Now the question is how to select this multiset for each player (or show that correct choices exist).
This seems very tough to solve if you don't already know the answer ... let me give a first hint: Suppose I had a Nash equilibrium $(s_1,s_2)$. Then if each player randomly draws actions from her strategy, we know that in expectation, each maximizes expected value drawing from $s_i$. Think of this as saying that, as the number of draws/repeated plays goes to infinity, each is maximizing expected value. What if there were only a finite number of draws?
Your comments below are on the right track -- but instead of omitting pure strategies from the equilibrium strategy $s_i$, what if I just randomly draw a bunch of pure strategies according to $s_i$? (Maybe I draw $O(\log n)$ of them....)

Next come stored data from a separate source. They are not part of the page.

# Approximate values from a learned model for real and hypothetical materials (not simulated directly)

Pr6Fe13Sb in Cmmm by ML-HSE06+D3 → formation enthalpy 0.0 eV per atom
interface of PbTiO3 with Sr0.5Pb0.5Hf0.75Sn0.25O3, (001) orientation, at the in-plane lattice constant of KTaO3 by an ML model of a dielectric-dependent hybrid with spin–orbit coupling (remark: this method failed a lab check) → conduction-band offset (Sr0.5Pb0.5Hf0.75Sn0.25O3 minus PbTiO3) 1.4 eV
CsRbLu2Br8 in P2/m by ML-r²SCAN+rVV10 → bulk modulus 13 GPa
Sc3Pd2Hg3 in P-62m, (11-21) surface by an ML model of the study of adsorption in HSE06+D4 (starting from r²SCAN's structures) → E_ads of CO (HSE06+D4) -1.8 eV
MnSi in Amm2, (015) surface by ML-DFT-r2SCAN → surface energy γ 1.7 J m⁻²
β-Al1.25In0.25Ga0.5O3/β-AlIn0.25Ga0.75O3 on β-Al1.25In0.5Ga0.25O3(010) by an ML model of a dielectric-dependent hybrid with spin–orbit coupling (remark: this method failed a lab check) → valence-band offset (β-Al1.25In0.25Ga0.5O3 minus β-AlIn0.25Ga0.75O3) -0.1 eV
BaSi6/AlGaN2(000-1) Schottky junction by ML-r²SCAN with HSE06 band edges (remark: this method failed a lab check) → barrier height Φ_Bn 1.6 eV
BaInTiNbO6 in R3m, (10-14) surface by ML-DFT-r2SCAN → ionization potential 4.8 eV
VB2/Si(111) Schottky junction, with Ba segregated at the interface by ML-r²SCAN with HSE06 band edges (remark: this method failed a lab check) → barrier height Φ_Bn 0.3 eV
YNi6SnSbPd5 in R-3m by ML-DFT-r2SCAN → formation enthalpy -0.3 eV per atom
LaSc3O6 in P63/mmc by ML-DFT-r2SCAN → static dielectric constant ε_0 22
Ba4Sr4AgBi3 in R-3m by ML-HSE06 with spin-orbit coupling → predicted band gap 0.0 eV
YPtAuSi2 in I-4m2 by ML-DFT-r2SCAN → bulk modulus 148 GPa
DyNiPtO4 in C2 by ML-DFT-HSE06 → optical dielectric constant 6.0
RaSrZr2O6 in Imm2 by ML-DFT-r2SCAN → predicted band gap 4.0 eV
Cu2HgSiSe4(110) [Pmn2_1] on a ScRh3(110) [Pm-3m] substrate, fit 4 by ML-r²SCAN+rVV10 (remark: this method failed a lab check) → W_sep 2.3 J m⁻²
Zn5FeCo3Rh3 in P4/mmm by ML-DFT-r2SCAN (remark: without LO-TO splitting) → highest optical phonon frequency at Γ 268 cm-1
IrN2O7 in Cm, (201) surface by ML-DFT-r2SCAN → electron work function 6.6 eV
interface of CaTiO3 with KNbO3, (001) orientation, at the in-plane lattice constant of PbTiO3 by an ML model of a dielectric-dependent hybrid with spin–orbit coupling (remark: this method failed a lab check) → conduction-band offset (KNbO3 minus CaTiO3) -0.9 eV
CaCl2 (2L) by ML-r²SCAN+rVV10 (remark: this method failed a lab check) → work of separation W_sep 0.19 J m⁻²
SiTaOxNy glass (Si:Ta = 92:8, O:N = 65:35) by ML-DFT-r2SCAN (remark: a learned potential made the glass) → predicted band gap E_g including band-tail states 2.5 eV
amorphous Hf75W15Ta6La4 oxide by ML-DFT-r2SCAN (remark: a learned potential made the glass) → zero-frequency dielectric constant 18
interface of AlSb with In0.625Ga0.375As, (001) orientation, at the in-plane lattice constant of InAs by ML-HSE06 with spin–orbit coupling (remark: this method failed a lab check) → conduction-band offset (In0.625Ga0.375As minus AlSb) -1.3 eV
NbRh2Pd3 in Cmmm by ML-DFT-r2SCAN → predicted band gap 0.0 eV
MgZrIrPt in Pmmm by ML-DFT-r2SCAN → formation enthalpy -0.9 eV per atom
platinum diphosphide (PtP2) in Pa-3, B_P, defect formation energy minimized over growth conditions by ML-r²SCAN with HSE06 band edges (remark: further charges may be stable) → formation energy ΔE_f with the Fermi level at the center of the bandgap 2.0 eV
SrO2 in Pnma by ML-DFT-r2SCAN → static dielectric constant ε_0 11
Na2MgSc4Si8O24 in C2/m by ML-DFT-HSE06 → predicted band gap 6.6 eV
ScPdGaAl in F-43m by ML-DFT-HSE06 → predicted band gap 0.0 eV
lead(II) telluride (PbTe) in Fm-3m, Ta_Te, defect formation energy minimized over growth conditions by ML-r²SCAN+rVV10 with HSE06 band edges (remark: further charges may be stable) → formation energy ΔE_f with the Fermi level at the center of the bandgap 2.8 eV
K2GeF6 in P-3m1, Sr on F's site, in the growth that favours it most by ML-r²SCAN with HSE06 band edges (remark: further charges may be stable) → formation energy ΔE_f with the Fermi level at the center of the bandgap 2.0 eV
Ba4ZrZnBi2Se10 in Pm by ML-r²SCAN+rVV10 (remark: without LO-TO splitting) → highest optical phonon frequency at Γ 256 cm-1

So now, suppose I've drawn for each player a multiset of pure strategies by randomly sampling from $s_i$. Now most of the time these multi-sets are not going to be an $\epsilon$-Nash equilibrium. But I just need to show that sometimes, they are. That is, the probability that they are is nonzero. The original proof takes this approach, anyway. The paper is "Playing Large Games Using Simple Strategies" by Lipton, Markakis, and Mehta; spoiler alert! It contains the proof.